ACTIVITY
Using the text on reshaping survey data, give short answers to these questions.
(a) How many main variables does the survey data have?
(b) What is the maximum number of sub groups that each group variable has?
(c) Which function does the writer want to perform to reshape the dataframe?
TEXT SECTION Block Start
I have survey date with 5 main variables f1_, f2_, f3_ ,f4_ and f5_ and each f*_ group variable has up to 10 sub groups, ex: f1_1 , f1_2 ,f1_3 ... or f2_1, f2_2, ... f2_10.
I would like to perform a pivot_longer to reshape my dataframe in order to do my analysis, I am R user and did it like this and I would like to know how can I achieve the same output via python, pandas.
TEXT SECTION Block End
MATERIAL PROVIDED Block Start
Si 5.042 10.414 15.397
Si 5.82 5.773 15.459
Si 8.248 7.826 15.636
O 1.552 1.381 15.757
O 9.786 4.075 15.811
O 7.059 6.74 15.902
H 0.768 5.795 16.372
H 7.775 1.274 16.518
O 3.077 3.291 16.589
O 8.193 2.131 16.701
O 11.171 10.249 16.723
H 5.301 -0.023 16.802
O 2.457 8.648 16.835
O 5.093 5.421 16.876
O 8.892 8.076 17.13
Si 1.264 9.364 17.7
O 6.504 3.586 17.989
Si 2.604 3.366 18.135
O 1.086 3.985 18.237
O 10.032 5.911 18.172
Si 7.852 2.776 18.284
Si 5.309 4.674 18.281
Si 9.774 7.503 18.378
O 11.207 8.25 18.392
O 9.259 3.468 18.599
O 2.682 1.891 18.756
O 3.845 4.198 18.802
Si 10.537 4.511 18.828
O 1.955 10.265 18.847
O 7.424 1.51 19.135
O 5.964 5.568 19.448
Si 2.064 0.75 19.708
O 8.982 7.742 19.794
O 0.561 1.276 20.06
O 6.658 10.072 20.139
Si 7.521 0.533 20.443
O 10.725 4.716 20.396
O 9.123 0.272 20.573
O 2.928 0.558 21.048
Si 6.398 5.182 20.973
Si 10.383 1.032 21.227
O 7.837 4.492 21.18
Si 9.184 7.989 21.393
Hf 5.988 8.796 21.487
O 5.286 4.155 21.589
O 6.405 6.655 21.665
O 10.367 8.941 21.736
O 7.07 1.215 21.815
O 3.247 5.745 21.815
Hf 9.707 4.457 22.019
O 4.141 8.213 22.002
O 10.019 2.415 22.061
O 9.297 6.569 22.226
O 7.854 8.582 22.223
O 2.861 3.126 22.324
O 1.544 7.685 22.304
Si 3.889 4.357 22.352
O 11.016 0.267 22.505
Si 3.01 7.176 22.52
O 5.384 10.273 22.742
Hf 3.151 1.025 22.967
O 11.292 4.809 23.304
Hf 0.689 9.218 23.287
O 2.579 9.94 23.447
Hf 7.581 6.651 23.515
Hf 6.576 0.84 23.719
O 4.906 1.953 23.754
O 1.58 1.803 23.886
O 3.837 4.597 24.005
O 6.472 5.012 23.965
Hf 10.429 1.524 24.14
O 8.859 4.858 24.101
O 8.403 1.973 24.165
O 3.349 7.207 24.194
O 5.874 7.622 24.188
Hf 1.844 3.817 24.336
Hf 4.427 9.194 24.3
O 11.464 7.812 24.818
Hf 10.431 6.018 24.908
O 10.635 10.584 24.898
O 8.742 7.45 24.955
Hf 5.036 5.917 25.138
O 6.212 10.141 25.061
O 3.709 0.328 25.21
Hf 7.494 3.6 25.172
O 10.997 3.068 25.417
O 1.384 5.468 25.627
O 6.58 1.663 25.713
Hf 4.54 2.189 25.897
O 2.714 2.997 26.054
O 5.583 4.004 26.071
Hf 2.155 7.306 26.174
O 3.713 8.763 26.194
O 6.704 6.257 26.467
O 3.761 6.015 26.662
O 8.595 9.759 26.687
O 9.79 5.979 26.775
Hf 6.808 -0.264 26.934
O 1.45 0.764 27.004
Hf 8.296 7.578 26.955
O 1.275 9.105 27.028
Hf 10.514 10.406 26.957
O 7.993 3.745 27.059
Hf 3.009 10.461 27.072
O 9.918 1.442 27.183
Hf 0.934 2.702 27.323
O 4.69 0.864 27.509
O 6.495 8.79 27.717
Hf 6.508 4.903 28.047
O 1.945 6.89 28.229
O 9.968 7.933 28.183
O 7.264 1.118 28.353
O 10.385 3.9 28.361
Hf 8.873 2.481 28.538
O 2.242 3.772 28.475
O 4.906 3.641 28.585
Hf 3.374 5.455 28.651
O 8.016 6.163 28.703
Hf 9.949 5.838 28.92
O 5.222 6.365 29.002
O 2.761 9.711 29.027
O 10.614 10.321 29.033
Hf 0.829 8.497 29.141
Hf 5.597 1.868 29.366
O 0.918 1.853 29.499
O 7.296 3.46 29.557
Hf 5.762 8.306 29.552
O 5.408 10.463 29.81
O 3.727 1.492 30.05
O 11.067 6.92 30.272
O 9.273 1.87 30.43
Hf 2.35 2.951 30.36
O 2.906 5.092 30.535
O 7.378 8.183 30.527
Hf 10.894 0.476 30.747
Hf 3.608 10.347 30.678
O 9.531 4.658 30.889
O 4.395 8.451 31.043
O 0.907 9.347 31.046
O 5.844 2.496 31.391
Hf 7.922 3.232 31.554
O 1.941 0.846 31.753
O 1.045 3.676 31.805
Si 10.568 4.492 32.11
Si 7.703 8.388 32.097
O 3.491 3.362 32.228
O 7.064 4.917 32.224
Hf 11.156 7.855 32.304
O 9.872 0.081 32.433
O 2.384 7.197 32.416
O 9.164 7.826 32.364
O 7.454 9.937 32.462
Hf 2.506 5.17 32.616
Si 4.825 2.587 32.669
O 7.794 1.691 32.782
O 11.225 5.799 32.78
O 6.488 7.577 32.911
O 3.203 9.823 32.851
O 4.257 1.1 33.034
Si 8.397 0.231 33.075
Si 2.742 0.462 33.143
O 4.712 5.927 33.093
Hf 4.044 7.936 33.119
O 9.741 3.573 33.204
Si 6.362 5.923 33.242
O 5.432 3.307 34.001
O 11.19 8.709 34.093
O 1.916 0.768 34.459
O 2.426 5.172 34.577
O 8.249 0.047 34.698
O 7.172 5.822 34.655
Si 9.964 3.419 34.867
O 3.404 7.586 34.974
O 11.492 2.871 35.203
O 8.774 2.491 35.409
O 9.626 4.898 35.41
O 9.247 7.455 35.397
O 3.475 2.53 35.479
Si 5.102 2.784 35.527
Si 10.746 8.122 35.521
Si 1.942 1.951 35.578
Si 8.477 6.044 35.609
Si 2.425 6.424 35.597
Si 7.791 1.223 35.706
O 6.179 1.55 35.663
O 11.808 6.957 35.883
O 5.436 3.778 36.781
O 10.806 9.197 36.771
O 1.845 1.263 37.043
O 2.835 5.849 37.068
O 7.865 5.967 37.113
O 8.114 0.758 37.212
H 5.78 9.58 37.236
H 10.703 3.629 37.333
MATERIAL PROVIDED Block End
ANSWER FOR THE TASK
(a) 5
(b) 10
(c) pivot_longer